Wairau Valley is the valley of the Wairau River in Marlborough, New Zealand and also the name of the main settlement in the upper valley. State Highway 63 runs through the valley. The valley opens onto the Wairau Plain, where Renwick and Blenheim are sited. The Alpine-Wairau Fault runs along the length of the valley.
The population of the Wairau Valley and Wairau Plain, excluding Renwick and Blenheim, was 4,572 in the 2006 Census, an increase of 717 from 2001.
Wairauite is an iron-cobalt alloy which is named after the valley.

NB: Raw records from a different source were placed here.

Computed values

With r2SCAN, we obtain for a phosphorus-for-oxygen substitution in scandium oxide fluoride [Pnma, No. 62] (site fraction 1/16) a total spin magnetic moment of the cell of 1 μ_B and a largest atomic spin magnetic moment of 0.491 μ_B.
With HISS, we obtain for a (10-11)-oriented MgCoO3 surface [R-3, No. 148] (slab thickness = 8.1 Å) a computed band gap of 3.3 eV.
Calculations on a neutral vacant magnesium site in MgScCu4 [F-43m, No. 216] (periodic cell with 48 atoms) with r2SCAN yield an average outward displacement of the defect's nearest neighbors of -0.025 angstrom and a largest displacement magnitude among host-lattice atoms of 0.195 angstrom.
With r2SCAN, we obtain for a (1 0 0)-oriented La3Bi2Te surface [Immm, No. 71] (slab thickness = 9.2 Å) a mean density of states in a window of roughly ±0.2 eV centred on EF of 0.566 states/eV per atom.
Calculations on BeZnGe2As4 [I-4, No. 82] with PET-MAD-S 1.6+D3(BJ) (machine-learned potential) yield a formation energy of -0.2 eV/atom.
Calculations on the (100) surface of Gd2CuO4 [I4/mmm] (3.9 Å film) with PBEsol+DMFT yield a largest long-lived d-shell local moment in the paramagnetic state of 0.079 μ_B, a maximum short-time (τ = 0) d-shell moment of 0.626 μ_B and a quasiparticle mass renormalization of 1.146.
Calculations on a zirconium-for-gallium substitution (site 1 of 3) in Ga7Te10 [R32, No. 155] (site fraction 1/14) with LDA yield a total spin magnetic moment of the cell of 1.001 μ_B and a largest atomic spin magnetic moment of 0.367 μ_B.
With PBEsol, we obtain for a (0 0 1)-oriented Co4CuSe8 surface [F-43m, No. 216] (slab thickness = 9.8 Å) an E_vac − EF of 5.2 eV.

Simulation summary

BeB2C2 [Pmmn] by r2SCAN+rVV10 -> net magnetic moment 0.00 μB per atom
Al4LaSi3 [C2/m] by DFT (r2SCAN) -> net magnetic moment 0.00 μB per atom
NbLaO [P21/m] by DFT (r2SCAN) -> net magnetic moment 0.00 μB per atom
NiCa4O5 [Pmmn] by r2SCAN+U (remark: the magnetic order is undecided) -> net magnetic moment 0.00 μB per atom
Tc6Ti2Mn3Cu3Ca2O24 [P1] by r2SCAN+U -> net magnetic moment 0.10 μB per atom
ScZnPS [P3m1] by DFT (r2SCAN) -> net magnetic moment 0.00 μB per atom
Sn5CoNa2 [C2] by DFT-PBEsol -> net magnetic moment 0.00 μB per atom
BiAg2IO6 [C2/m] by r2SCAN+rVV10 -> net magnetic moment 0.00 μB per atom
TiTa2O8 [F222] by DFT (r2SCAN) -> net magnetic moment 0.00 μB per atom
CuSi2N3 [Cmc21] by r2SCAN+rVV10 -> net magnetic moment 0.00 μB per atom
Y5Si2 [P21/m] by DFT (r2SCAN) (remark: the magnetic order is undecided) -> net magnetic moment 0.52 μB per atom
SnCr2BaS5 [P-1] by DFT (r2SCAN) (remark: the magnetic order is undecided) -> net magnetic moment 0.33 μB per atom
ZrZnO3 [P21] by DFT (r2SCAN) -> net magnetic moment 0.00 μB per atom
ZrNi2ZnO5 [P21/c] by r2SCAN+U (remark: the magnetic order is undecided) -> net magnetic moment 0.22 μB per atom
TiPb2O6 [P321] by r2SCAN+rVV10 -> net magnetic moment 0.00 μB per atom
GaMn2TiC2 [P63/mmc] by DFT-PBEsol -> net magnetic moment 0.00 μB per atom
W3Zn2O8 [P63mc] by r2SCANh -> net magnetic moment 0.00 μB per atom
Rh4O3 [P-4m2] by DFT (r2SCAN) (remark: the magnetic order is undecided) -> net magnetic moment 0.03 μB per atom
YBaGe2 [P21/m] by DFT (r2SCAN) (remark: the magnetic order is undecided) -> net magnetic moment 0.07 μB per atom
ScTh2Ca [Pmmn] by DFT (r2SCAN) -> net magnetic moment 0.00 μB per atom
GaMgTbLa [F-43m] by DFT (r2SCAN) (remark: 4f moments left out) -> net magnetic moment 0.00 μB per atom
NbGe3 [P42/mnm] by DFT (r2SCAN) -> net magnetic moment 0.00 μB per atom
Tc2MnSr3O9 [C2/c] by r2SCAN+U -> net magnetic moment 0.00 μB per atom
Sn3UPm [Pmmn] by DFT (r2SCAN) (remark: 4f moments left out) -> net magnetic moment 0.00 μB per atom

DFT results

Crystal  Symmetry  Functional  Lowest zone-centre optical mode frequency calculated with r2SCAN (negative if imaginary) [cm-1]  Highest q = 0 phonon frequency from the analytic part of the r2SCAN dynamical matrix [cm-1]  ω_min at cell-doubling q-points (r2SCAN, negative if imaginary) [cm-1]  Largest-magnitude imaginary frequency in the r2SCAN phonon spectrum (shown as negative, 0 if none) [cm-1]  max. phonon freq. (r2SCAN) [cm-1]
Ce1 O4 Ra2  I4/mmm  r²SCAN, harmonic  44  471  -82  -82  689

First-principles data

At the PET-OMAD-S (machine-learned potential) level, MgGeN₂ (I4̄2d) shows a bulk modulus of 151 GPa.
According to DFT-PBEsol, a neutral fluorine vacancy in CsNaPbF₆ (P312) (27-atom cell, μi = μi(pure element)) has a ΔEf of 3.07 eV.
According to MS-B86bl, Nb substituting for Hf in full-Heusler HfNi2Sn (Fm-3m) (1 in 8) has a density of states N(E) averaged over approximately EF ± 0.4 eV of 0.490 states/eV per atom.
At the DFT-PBEsol level, Ca₄AgCuN₂ (Amm2) shows a V/N of 19.1 Å³ per atom.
According to r²SCAN, La6IrPt3 (#14) has an enthalpy of formation of -1.0 eV/atom.
According to r2SCAN+rVV10, Rb2MgZr2Te6 (#12) has an enthalpy of formation of -1.1 eV/atom.
At the r²SCAN level, Cs2TlRuOF5 (#107) shows an enthalpy of formation of -2.3 eV/atom.
According to r²SCAN, SrMgPt2Zn (I-4m2) has an enthalpy of formation of -0.8 eV/atom.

First-principles data

At the DFT (r2SCAN) level, Ba₃TaNbO₇ (space group I4mm) shows a calculated E_g of 0.00 eV.

According to G0W0 from r2SCAN, before the exciton, BN (space group F-43m) has a calculated G₀W₀ quasiparticle gap (excitonic effects neglected) of 6.62 eV.

According to DFT (r2SCAN), the point defect V_{O}[0] in Sr₄Nb₅O₁₅ (space group C2/c) (O-rich limit) has an E_form of 6.58 eV.

At the hybrid DFT (HSE06) level, Li₂Ti₃O₇ (space group P2₁/m) shows a calculated minimum direct band gap of 4.85 eV.

At the r2SCANh level, Ca₇CrSi₈Te₈O₄₈ (space group C2) (remark: the magnetic order is undecided) shows a net spin moment of 0.06 μB per atom.

According to r2SCAN+U, Mn₂FeReO₆ (space group P2₁/c) has a calculated E_g of 0.12 eV.

According to vdW-DF-cx, IrTe₂ (space group P3̄m1) has an energy of exfoliation of 52.7 meV Å⁻².

At the r2SCAN+U level, Y₇InCr₈Te₈O₄₈(11̄01) (space group P1̄) (remark: may be polar) shows a surface energy σ of 1.34 J m⁻².

At the DFT (r2SCAN) level, Hf₂AlB (space group P6₃/mmc) shows a net spin moment of 0.00 μB per atom.

At the RPBE level, ZrAl₈C₇(0001) (space group R3̄m) shows a RPBE-calculated hydrogen adsorption energy ΔE_H* of -0.19 eV.

According to r2SCAN+U, PbNi₈Co₃(PO₄)₈ (space group P1) has a ΔH_f of -1.99 eV per atom.

According to DFT (r2SCAN), Mg₁₅MoSi₁₆O₄₈ (space group Cm) has a bulk modulus K of 219 GPa.

At the derived from HSE06, and from the study of doping limits (r2SCAN, against HSE06's band edges) level, chalcopyrite CuAlSe₂ (space group I4̄2d) shows a separation of the n-type and p-type Fermi-level pinning energies of 1.43 eV.

At the r2SCAN+rVV10 level, BiInSe₃ (space group R3m) shows an energy of exfoliation of 18.7 meV Å⁻².

According to DFT (r2SCAN), MgNb₂Ru₃(101̄0) (space group P3̄m1) has a surface energy σ of 2.58 J m⁻².

At the r2SCAN0 level, Ba₇Sr₈LaO₁₆ (space group R3̄m) shows a ΔH_f of -2.84 eV per atom.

DFT results

- Na$_2$Ca$_2$AsP (space group #115): hybrid DFT (HSE06) (remark: doubtful: it includes the strain energy of another functional's geometry) E$_{mix}$ (ref. NaCaP and NaCaAs, both F$\bar{4}$3m) 2.086 meV atom⁻¹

First-principles data

Compound; Space group; Functional; Remark; Result
Li2BiSbO6; P4/m; PBEsol; -; formation energy per atom -1.36 eV/atom
orthorhombic CaCl2; Pnnm; PBEsol; doubtful: the cell is unstable against strain in DFT; "GH 12.36 GPa; VRH Young's modulus 31.15 GPa; νH 0.260; polycrystalline longitudinal elastic wave velocity vl 4.118 km/s; vt (polycrystal) 2.345 km/s; elastic-constant Debye temperature TD 257.6 K"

optB86b-vdW run on Ge₇S₃SeTe₃ in P1, Sn-on-Ge substitution (site 3 of 7), 1/14 substitution (remark: doubtful: it includes the strain energy of another functional's geometry) finished: substitution energy = -0.07 eV
r²SCAN run on RbAg₂PS₂Se₂ in C2, Hg-on-Ag substitution, 1/8 substitution (remark: doubtful) finished: substitution energy = 0.84 eV
PET-OMat-S (machine-learned potential) run on In₂Al₃P₅ in I-4m2, Sn-on-P substitution (next to 4 In), 1/25 substitution finished: substitution energy = 1.88 eV
r2SCAN+D3(BJ) run on Ti2BrI5 in Amm2, Se substituting for I (site 2 of 3), 1 in 20 (remark: doubtful: the cells may differ in a second way, such as a distortion that only some of them made, so their differences needn't come from the stated change) finished: substitution energy = 0.01 eV
MACE-MPA-0+D3(BJ) (machine-learned potential) run on Bi₄Sb₂Se₄Te₅ in P1, Pb-on-Sb substitution (next to 4 Se and 2 Te), 1/4 substitution finished: substitution energy = -0.49 eV
r2SCAN+D3(BJ)-ATM+SOC run on α-Zn3P2 in P42/nmc, W substituting for Zn (site 1 of 3), 1 in 24 finished: substitution energy = 2.56 eV
HSE run on YGe₂NbO₈ in I-4m2, Bi-on-Ge substitution (site 1 of 2), 1/6 substitution (remark: doubtful: it includes the strain energy of another functional's geometry) finished: substitution energy = 5.03 eV
r²SCAN run on ScPtPdNi in Pmmm, Au-on-Pd substitution, 1/8 substitution finished: substitution energy = 0.19 eV
GGA-PBEsol run on Ag6InSn in P-6m2, Ga substituting for Sn, 1 in 6 finished: substitution energy = 0.06 eV
r2SCAN+SOC run on Ni₆SiS₂ in I4mm, Ga-on-Si substitution, 1/4 substitution (remark: doubtful: it includes the strain energy of another functional's geometry) finished: substitution energy = 0.39 eV
HSE run on wurtzite ZnS in P63mc, Hf substituting for Zn, 1 in 18 (remark: doubtful: it includes the strain energy of another functional's geometry) finished: substitution energy = 1.82 eV
GGA-PBEsol run on Ca₂Ag₅Zn₂ in P4/mmm, Au-on-Zn substitution, 1/8 substitution finished: substitution energy = -0.43 eV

DFT results

Within r2SCAN+rVV10, a surface Mo atom (bonded to O and 10 Mo, and to O of the adsorbate; 1.1 Å below the adsorbate-free surface's top heavy atom) beside intact adsorbed SiMe3(OMe) on Mo(110) surface with a 1/2 ML (2×1) oxygen overlayer in threefold sites (coverage 0.89 × 10¹⁴ cm⁻²) (remark: at best metastable, as a reacted form is lower) is found to have a bond length Mo-O of 2.06 Å, a shortest bond length Mo-Mo of 2.60 Å, a longest bond length Mo-Mo of 3.23 Å and a bond length Mo-O (to the adsorbate) of 2.47 Å.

DFT results

polar o-phase (Pca21) Hf0.5Zr0.5O2 (110) film with 8 layers of metal ions and vacuum on both sides, polar c axis, layer-by-layer Hf/Zr ordering, no adsorbates by HSE06 on r2SCAN+rVV10 geometries (remark: this method missed its lab check; the k-mesh can miss a band edge) → ionization energy from the bulk VBM averaged over both surfaces 6.83 eV
slab model of the cubic ZrO2 (100) surface (Fm-3m, free-standing, 5 cation layers), unpassivated, symmetry enforced by HSE06 on r2SCAN+rVV10 geometries (remark: not checked against measurements; keeps its phase only while its symmetry is held; the k-mesh can miss a band edge) → two-surface average ionization energy (IE) 8.21 eV, electron affinity E_vac − E_C (avg. of both sides) 3.58 eV, theoretical E_g (counting any surface states) 4.6 eV
free-standing (111) slab of monoclinic (P21/c) HfO2 with 5 cation layers, 4 O adsorbed as peroxide per 49 Å² cell on each surface by one-shot HSE06 on r2SCAN+rVV10 orbitals and geometries (remark: not checked against measurements; the k-mesh can miss a band edge) → two-surface average ionization energy (IE) 8.09 eV, electron affinity E_vac − E_C (avg. of both sides) 3.44 eV, theoretical E_g (counting any surface states) 4.7 eV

DFT results

HSE gives Zr3Pd4As4 (I-42m) (remark: without LO-TO splitting) a maximum zone-center phonon frequency (no LO-TO splitting) of 241 cm^-1.
rVV10 gives ZrPt3S3Se5 (Pm) a G_H of 22.20 GPa, an E_Hill of 56.60 GPa and a Poisson's ratio (Voigt–Reuss–Hill average) of 0.275.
DFT results

Calculations on SeF6 [R-3] (gap: G0W0) with the Bethe-Salpeter equation (on r2SCAN's bands, from G0W0's gap) yield a calculated photon energy of the first bright exciton (counted from G0W0's gap) of 6.53 eV.
Calculations on cotunnite (lead chloride) (gap: G0W0) with the Bethe-Salpeter equation (on r2SCAN's bands, from G0W0's gap) yield a calculated photon energy of the first bright exciton (counted from G0W0's gap) of 5.33 eV.
With the Bethe-Salpeter equation (on r2SCAN's bands, from G0W0's gap), we obtain for Cs2SiB4O9 [C2] (gap: G0W0) a calculated photon energy of the first bright exciton (counted from G0W0's gap) of 7.72 eV.
Calculations on Ca2V2O7 [P-1] (gap: G0W0) with the Bethe-Salpeter equation (on r2SCAN's bands, from G0W0's gap) yield a calculated photon energy of the first bright exciton (counted from G0W0's gap) of 3.93 eV.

J. S. Cotterell surveyed the Wairau Valley in November 1842, and reported it contained rich land. Settlers from Nelson, led by Arthur Wakefield, tried to take possession of the land but the Ngati Toa, led by Te Rauparaha and Te Rangihaeata objected. The dispute escalated into the Wairau Affray at Tuamarina on 23 June 1843, in which 22 settlers and four Maori and were killed. An enquiry held in 1844 by Governor Robert FitzRoy decided that the settlers were in the wrong.
In November 1846, Nelson farmers Nathaniel Morse and John Cooper drove sheep into the Wairau valley and established settlements. Governor Sir George Grey purchased the land in the same year, but legal title to the land for the settlers was sorted out later.
In the 1855 Wairarapa earthquake, the eastern end of the Wairau valley subsided by over a metre.